The fundamental idea behind application-specific storage software is that all data isn't equal. Transactional data, fixed and reference data, audio and video data, and backup data play different roles in most contexts, and their storage requirements aren't identical. Perhaps the highest-profile acknowledgement of the differentiation and stratification of data types was EMC's introduction of Centera. Centera is a disk-based, write once, read many (WORM) device specifically created to store fixed, active reference data.
Although its competitors have contested EMC's claim that Centera was the first content-addressed storage solution, EMC still markets Centera as the first solution in which the address of a particular object also contains information about the object. Due to the proliferation of audio and video files, EMC officials believe that in time, content-addressed storage could make up as much as 75 percent of all stored data. Regardless, Centera is one of many efforts to create hardware and software storage solutions for very specific purposes.
Glen Otero, president of Callident, a provider of performance computing on Linux clusters, said, "The access patterns to different data are very different and depend largely on the specific application context, which drives the development of an appropriate solution." Callident is teaming with Promicro Systems, a high-performance computing solutions provider, to create a Linux computing cluster solution for the biotechnology industry that employs a Serial ATA mass storage solution for the cluster data. As Otero explained, scientists working in the life sciences have very complicated storage needs. "Their data is very heterogeneous and comes from more than one source. The data comes in chunks of different sizes. They need to combine internal and external sources of data.

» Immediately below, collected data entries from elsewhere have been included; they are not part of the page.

# Surrogate-model predictions for real and hypothetical materials (not first-principles results)

We ran ML-r2SCAN+rVV10 on cubic CdTe (110) grown on cubic BaSnO$_{3}$ (100) (remark: this method failed a lab check) and found that its interface separation energy is 0.62 J/m².
We ran ML-r2SCAN+rVV10 on F-43m BeS(110) on P-3m1 PtSe2(0001) (remark: this method failed a lab check) and found that its interface separation energy is 0.27 J/m².
When L10 NbIr (110) grown on cubic RbI (110) is calculated with ML-r2SCAN+rVV10 (remark: this method failed a lab check), the interface separation energy is 0.74 J/m².
We ran ML-r2SCAN+rVV10 on P-6m2 MoP(0001) on Fm-3m PbSe(100) (remark: this method failed a lab check) and found that its interface separation energy is 2.61 J/m².
We ran ML-r2SCAN+rVV10 on hexagonal Ti (0001) grown on wurtzite-derived Mg$_{2}$PN$_{3}$ (100) (remark: this method failed a lab check) and found that its interface separation energy is 2.27 J/m².
When trigonal Sb$_{2}$Te (0001) grown on tetragonal BaWO$_{4}$ (001) is calculated with ML-r2SCAN+rVV10 (remark: this method failed a lab check), the interface separation energy is 0.31 J/m².
When AuCu3-type TmIn$_{3}$ (100) grown on orthorhombic SrZnO$_{2}$ (101) is calculated with ML-r2SCAN+rVV10 (remark: this method failed a lab check), the interface separation energy is 1.44 J/m².
We ran ML-r2SCAN+rVV10 on NiSi2(111) on top of BaNiO3(10-10) (remark: this method failed a lab check) and found that its interface separation energy is 1.23 J/m².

{"formula": "NiCoSb9", "sg": "C2/m", "xc": "ML-r2SCAN", "estimated electronic band gap [eV]": 0.0}
{"formula": "K2TiSi6O15", "sg": "P-1", "xc": "ML-r2SCAN", "high-frequency dielectric constant": 2.6}
{"formula": "Fe3Ba3O8", "sg": "Amm2", "case": "neutral Vac_O, under oxygen-rich conditions", "xc": "ML-r²SCAN+U", "energy of formation [eV]": 1.4}
{"formula": "barium chloride (100)/indium phosphide (110) interface", "xc": "ML-r²SCAN+rVV10", "remark": "this method failed a lab check", "work of separation (WoS) [J/m^2]": 0.6}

{"compound": "β-MoTe2(001)/orthorhombic Si2N2O(010) interface", "method": "ML-r²SCAN+rVV10 with HSE06 band edges", "remark": "this method failed a lab check", "electron barrier [eV]": 4.57}
{"compound": "orthorhombic PtPd2Sr", "space_group": "No. 63", "system": "one palladium and one strontium atom with their lattice sites swapped, charge: 0", "method": "ML-r2SCAN", "energy to exchange two nearby atoms [eV]": 2.85}
{"compound": "orthorhombic La5N4F", "space_group": "No. 71", "system": "neutral lanthanum monovacancy (V_La), La-rich", "method": "ML-r2SCAN", "defect formation energy [eV]": 2.23}
{"compound": "tetragonal Sn4AuLa2Ge3", "space_group": "No. 139", "method": "ML-r2SCAN", "predicted band gap [eV]": 0.00}
{"compound": "orthorhombic K2EuTeO8P", "space_group": "No. 73", "method": "ML-r2SCAN", "bulk modulus [GPa]": 61}
{"compound": "triclinic C30H22", "space_group": "No. 2", "method": "ML-r2SCAN", "shear modulus [GPa]": 4.70}
{"compound": "β-Ga1.25Al0.75O3/β-Al0.25In0.25Ga1.5O3 heterostructure grown on β-Al1.5Ga0.5O3(−201)", "method": "an ML model of a dielectric-dependent hybrid + SOC", "remark": "this method failed a lab check", "electron barrier from the first layer into the second [eV]": -0.61}
{"compound": "trigonal Pt4IrRh7", "space_group": "No. 164", "method": "ML-r2SCAN", "plasma frequency [eV]": 7.47}
{"compound": "rhombohedral Tc3Co", "space_group": "No. 160", "system": "(01-12) face", "method": "ML-r2SCAN", "surface energy [J/m²]": 2.81}
{"compound": "monolayer Sb2Te3 on Cu3Au(111)", "method": "ML-r²SCAN+rVV10", "unrelaxed work of separation [J/m²]": 1.01}
{"compound": "orthorhombic LaSr2Na2B3N6", "space_group": "No. 69", "method": "ML-HSE06", "energy of formation [eV per atom]": -1.00}
{"compound": "hexagonal AgCaAs", "space_group": "No. 194", "system": "(10-12) face, from the bulk band edges", "method": "ML-HSE06", "ionization potential [eV]": 3.38}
Formula, Functional, Remark, Formation energy [eV/atom]
amorphous Si60K28Al12 oxide, ML-r2SCAN+rVV10, a learned potential made the glass, -2.90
Compound  Space group  Functional  Surface energy [J/m2]
ordered Sn₀.₉₃₇₅Si₀.₀₆₂₅O₂(011) slab  Fmmm  ML-DFT-r2SCAN  1.4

# Values estimated by a neural network for possibly hypothetical materials (not calculations)

ML-r2SCAN + SOC predicts that NaCaCuI4 in P21/m has a spin-splitting parameter α of the conduction band of 0.0000 eV Å.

compound	space group	system	method	work function [eV]
GaSi28C3	I-43m	(100) surface	ML-r2SCAN	4.74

compound, theory, remark, density [g/cm³]
amorphous Ge23Te70Se7, ML-r2SCAN+rVV10, a learned potential made the glass, 5.32
amorphous Sb34S52Te14, ML-r2SCAN+rVV10, a learned potential made the glass, 4.39
amorphous Ge53As31Te16, ML-r2SCAN+rVV10, a learned potential made the glass, 5.26
amorphous 80SiO2–14.3B2O3–5.7GeO2 (mol%), ML-r2SCAN+rVV10, a learned potential made the glass, 2.19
Approximate values from a learned model for real and hypothetical materials (not calculations)

ML-r2SCAN+rVV10 run on monolayer antimonene on Ca2N finished: rigid work of separation = 1.77 J/m^2
ML-r2SCAN+rVV10 run on monolayer SnO on Au(111) finished: rigid work of separation = 1.12 J/m^2
ML-r2SCAN+rVV10 run on ML HfSe₂ supported on Mo (110) finished: rigid work of separation = 1.57 J/m^2
ML-r2SCAN+rVV10 run on ML WSSe (S side down) supported on Ti₂CCl₂ finished: rigid work of separation = 0.29 J/m^2
ML-r2SCAN+rVV10 run on ML PtS₂ supported on ZrSiTe finished: rigid work of separation = 0.27 J/m^2
ML-r2SCAN+rVV10 run on ML HfS₂ supported on Zr (101̄0) finished: rigid work of separation = 2.88 J/m^2
ML-r2SCAN+rVV10 run on monolayer ZrS2 on TaS2 finished: rigid work of separation = 0.26 J/m^2
ML-r2SCAN+rVV10 run on ML GaSe supported on As (0001) finished: rigid work of separation = 0.24 J/m^2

# Learned estimates of DFT results (not first-principles results)

With ML-r²SCAN, we obtain for amorphous Si81Te19 oxide (remark: a learned potential made the glass) a DC dielectric constant of 5.36. Calculations on amorphous Ga₀.₅₉Sr₀.₃₂Si₀.₀₉O₁.₃₈₅ with ML-HSE06 (remark: a learned potential made the glass) yield an estimated band gap including tail states of 4.45 eV. Calculations on amorphous Ta₀.₅₇Hf₀.₂₆Si₀.₁₇O₂.₂₈₅ with ML-r²SCAN (remark: a learned potential made the glass) yield a DC dielectric constant of 14.3. With ML-r²SCAN, we obtain for Ca9La6Ga10As10 (space group R3m) a plasma frequency ω_p of 1.53 eV. Calculations on a PdGe/GaN(0001) stack with ML-r2SCAN with HSE06 band edges (remark: this method failed a lab check) yield an n-type barrier height of 1.21 eV. Calculations on a V₃B₂/InAlP₂(001) stack with ML-r²SCAN yield a specific interfacial energy of 0.97 J/m2. With ML-HSE06, we obtain for tetragonal Be₃ZnCd₄Se₈ (space group P4̄m2, #115) an ε_∞ of 5.92. With ML-r²SCAN, we obtain for tetragonal CaZr₂N₃ (001) (space group I4/mmm, #139) a surface formation energy of 0.93 J/m2. With ML-r2SCAN+rVV10 with HSE06 band edges, we obtain for a Bi(011̄5) (R3̄m) contact on Sr₄As₂O(001) (I4/mmm) (remark: this method failed a lab check) an n-type barrier height of 0.87 eV. Calculations on cubic BaRu₂P₂ (space group Im3̄, #204) with ML-r²SCAN yield an α_V/3 at 300 K of 8.1 ppm/K. With ML-r²SCAN, we obtain for Sr in dilute solid solution in face-centered cubic Pt a ΔH_sol (elemental solute reference) of -0.43 eV. With ML-r2SCAN with HSE06 band edges, we obtain for a MgPd/β-Ga₂O₃(100) stack (remark: this method failed a lab check) an n-type barrier height of 0.15 eV. Calculations on amorphous Si₀.₄₉La₀.₃₃Mg₀.₁₈O₁.₆₅₅ with ML-r²SCAN (remark: a learned potential made the glass) yield an estimated band gap including tail states of 4.50 eV. With ML-r²SCAN, we obtain for tetragonal NiSnWO₆ (space group P4₂nm, #102) (remark: without LO-TO splitting) a highest optical phonon frequency at Γ of 867 cm⁻¹. Calculations on the crystalline Ti/a-ZrO₂ interface, interfacial oxygen 2 nm⁻² with ML-r²SCAN (remark: a learned potential made the glass; this method failed a lab check) yield an effective work function of 3.52 eV. Calculations on tetragonal ScSbN (111) (space group P4mm, #99) with ML-r2SCAN+rVV10 yield a surface formation energy of 0.83 J/m2. With ML-r²SCAN, we obtain for amorphous Al51Si41Ta8 oxide (remark: a learned potential made the glass) a formation energy E_f of -3.00 eV atom⁻¹. Calculations on tetragonal Y₄Sc₂Ga₉Si₃ (space group P4mm, #99) with ML-r²SCAN yield a plasma frequency ω_p of 3.72 eV. Calculations on hexagonal Sr₅(PO₄)₃F (112̄0) (space group P6₃/m, #176) (from the bulk band edges) with ML-r²SCAN yield an ionization energy of 5.64 eV. With ML-r²SCAN, we obtain for rhombohedral Zr₂In₁₅Al₂ (101̄1) (space group R3̄m, #166) a surface formation energy of 0.53 J/m2. Calculations on Pt(100)/single-layer h-BN with ML-r2SCAN+rVV10 yield a work of adhesion W_adh for rigid separation of 0.52 J/m2. Calculations on a ZrNi₂Si₂/AlGaN₂(0001̄) stack with ML-r²SCAN yield a specific interfacial energy of 0.47 J/m2. With ML-r²SCAN, we obtain for Ni with Sc in solid solution (500 K) a Gibbs free energy of grain boundary segregation of -0.96 eV. Calculations on orthorhombic MgTa₄Zn₃Ni₂W₃ (space group Imma, #74) with ML-r²SCAN yield an elastic shear modulus of 88 GPa.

## Ca5As2 in P-1, triclinic
ML-r2SCAN+rVV10 results
K0: 33.4 GPa

## Mg2ScCo3 in P63/mmc, hexagonal
ML-r2SCAN results
K0: 92 GPa

## Si4(P2Se6)3 in P21/c
ML-r2SCAN+rVV10 results
K0: 17.5 GPa

## CaZn24Cd8Te32PtS2 in C2/c, monoclinic
ML-r2SCAN+rVV10 results
K0: 48.7 GPa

- NbPd3 in Pmmn: ML-r²SCAN+rVV10 formation energy -0.45 eV/atom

Neural-network predictions for possibly hypothetical materials (not calculations).

- Eu$_2$GeB$_2$O$_8$ [Pbcn, No. 60]: ML-r2SCAN c-axis hole effective mass 7.2 m_0
- ordered K$_{1.5}$Na$_{0.5}$Te [Ibam, No. 72]: ML-r2SCAN+rVV10 c-axis hole effective mass 2.88 m_0
- HfTeF$_2$ [C222$_1$, No. 20]: ML-r2SCAN c-axis hole effective mass 1.06 m_0
- Fr$_3$KTe$_2$O$_8$ [P$\bar{3}$m1, No. 164]: ML-r2SCAN c-axis hole effective mass 9.9 m_0
- Ge2O2(NbO4) [P212121]: ML-r2SCAN+U c-axis hole effective mass 7.4 m_0
- KLaF4 [Cmcm]: ML-r2SCAN c-axis hole effective mass 7.8 m_0
- BiTlS$_2$ [P4$_2$/mbc, No. 135]: ML-r2SCAN c-axis hole effective mass 0.275 m_0
- CuClO$_3$ [R$\bar{3}$c, No. 167]: ML-r2SCAN c-axis hole effective mass 3.2 m_0
- CdSb$_2$Se$_2$S$_2$ [Pnma, No. 62]: ML-r2SCAN c-axis hole effective mass 1.51 m_0
- Ti2ZrO6 [P212121]: ML-r2SCAN c-axis hole effective mass 5.3 m_0
- CaPr2Br2Cl6 [P63/m]: ML-r2SCAN+rVV10 c-axis hole effective mass 1.44 m_0
- Na$_2$Li$_3$BO$_4$ [P4/nnc, No. 126]: ML-r2SCAN c-axis hole effective mass 6.1 m_0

Neural-network predictions for known or invented materials (not first-principles results).

## CoPdSn4 (P4/mmm)
ML-r2SCAN results
reflectance (650 nm): 57.2 %

## Sc3SeIn2Al3 (P-62m)
ML-r2SCAN results
reflectance (650 nm): 55.7 %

In₂Ge₂O₇(110)/PbBr₂(001) heterostructure, fit 2 by ML-r2SCAN+rVV10 with HSE06 band edges => valence band offset ΔE_v (positive if lower in PbBr₂) -1.45 eV
BiFeO₃(112̄0)/KMgH₃(110) heterostructure by ML-r2SCAN+rVV10 with HSE06 band edges => valence band offset ΔE_v (positive if lower in KMgH₃) -0.30 eV
GaS(0001)/BeTe(110) heterostructure by ML-r2SCAN+rVV10 with HSE06 band edges => valence band offset ΔE_v (positive if lower in BeTe) -0.63 eV
P-3m1 La2O3(0001) on I-42d AgAlTe2(110) by ML-r2SCAN+rVV10 with HSE06 band edges => valence band offset ΔE_v (positive if lower in AgAlTe₂) -2.17 eV
R-3m KPrTe2(10-14) on Pnma SrTa2O6(100) by ML-r2SCAN+rVV10 with HSE06 band edges (remark: 4f levels left out) => valence band offset ΔE_v (positive if lower in SrTa₂O₆) 3.94 eV
Cs₂PtCl₆(110)/Ge(111) heterostructure by ML-r2SCAN+rVV10 with HSE06 band edges => valence band offset ΔE_v (positive if lower in Ge) -2.13 eV
hexagonal MoS₂(0001)/Zn₂SnO₄(100) [spinel (110)] heterostructure by ML-r2SCAN+rVV10 with HSE06 band edges => valence band offset ΔE_v (positive if lower in Zn₂SnO₄) 1.03 eV
P42/mnm MgSb2O6(100) on P42/mnm SnO2(100), fit 3 by ML-r2SCAN+rVV10 with HSE06 band edges => valence band offset ΔE_v (positive if lower in SnO₂) -0.03 eV
I4/mcm TlInSe2(211) on P42/mnm GeO2(100) by ML-r2SCAN+rVV10 with HSE06 band edges => valence band offset ΔE_v (positive if lower in GeO₂) 3.78 eV
Pnnm FeSe2(101) on Fm-3m MgO(100) by ML-r2SCAN+rVV10 with HSE06 band edges => valence band offset ΔE_v (positive if lower in MgO) 0.99 eV
InSb(110)/monoclinic Ga₂O₃(100) heterostructure by ML-r2SCAN+rVV10 with HSE06 band edges => valence band offset ΔE_v (positive if lower in Ga₂O₃) 3.22 eV
BaO(100)/KI(110) heterostructure by ML-r2SCAN+rVV10 with HSE06 band edges => valence band offset ΔE_v (positive if lower in KI) 1.21 eV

A fitted model's guesses (not simulated directly).

- Ba$_2$Pd$_6$SnAs (barium palladium tin arsenide) in C2/m: ML-r²SCAN ħω of the lowest plasmon 10.1 eV
- Os2GeSe3 in P-1: ML-r²SCAN+rVV10 modulus of elasticity in tension 214 GPa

Data from an Oracle database may be combined with data from GenBank." GenBank, a daily-updated public database of nucleotide sequences from more than 130,000 organisms, is the product of an international collaboration.
Otero also points out that scientists need access to data stored in terabytes to as much as half a petabyte, although not all this data needs to be immediately accessible. Furthermore, he said that scientists don't often need enterprisewide access to experimental data. As Otero put it, "There are no clear cut out-of-the-box hierarchical storage management solutions for life scientists."
The storage industry is realizing the growing need for additional sophistication in storage solutions in areas outside science technology. For example, Randy Thorburn, vice president of sales and marketing at Avail Solutions, has created storage solutions with the retail industry in mind and argues that backup and restore technology has to become more intelligent. Thorburn said, "Until now, backup has consisted of putting all data into one blob and then moving that blob around." Thorburn contends that storage administrators should back up different data types in different ways. He believes that backup storage has to become more like a library in which the locations of different data files are clearly delineated.
The drive toward application-specific and content-specific storage solutions runs parallel with the dominant move toward a simpler, more unified storage infrastructure. Such a driving force adds complexity to the storage equation. But sometimes complexity is a good thing.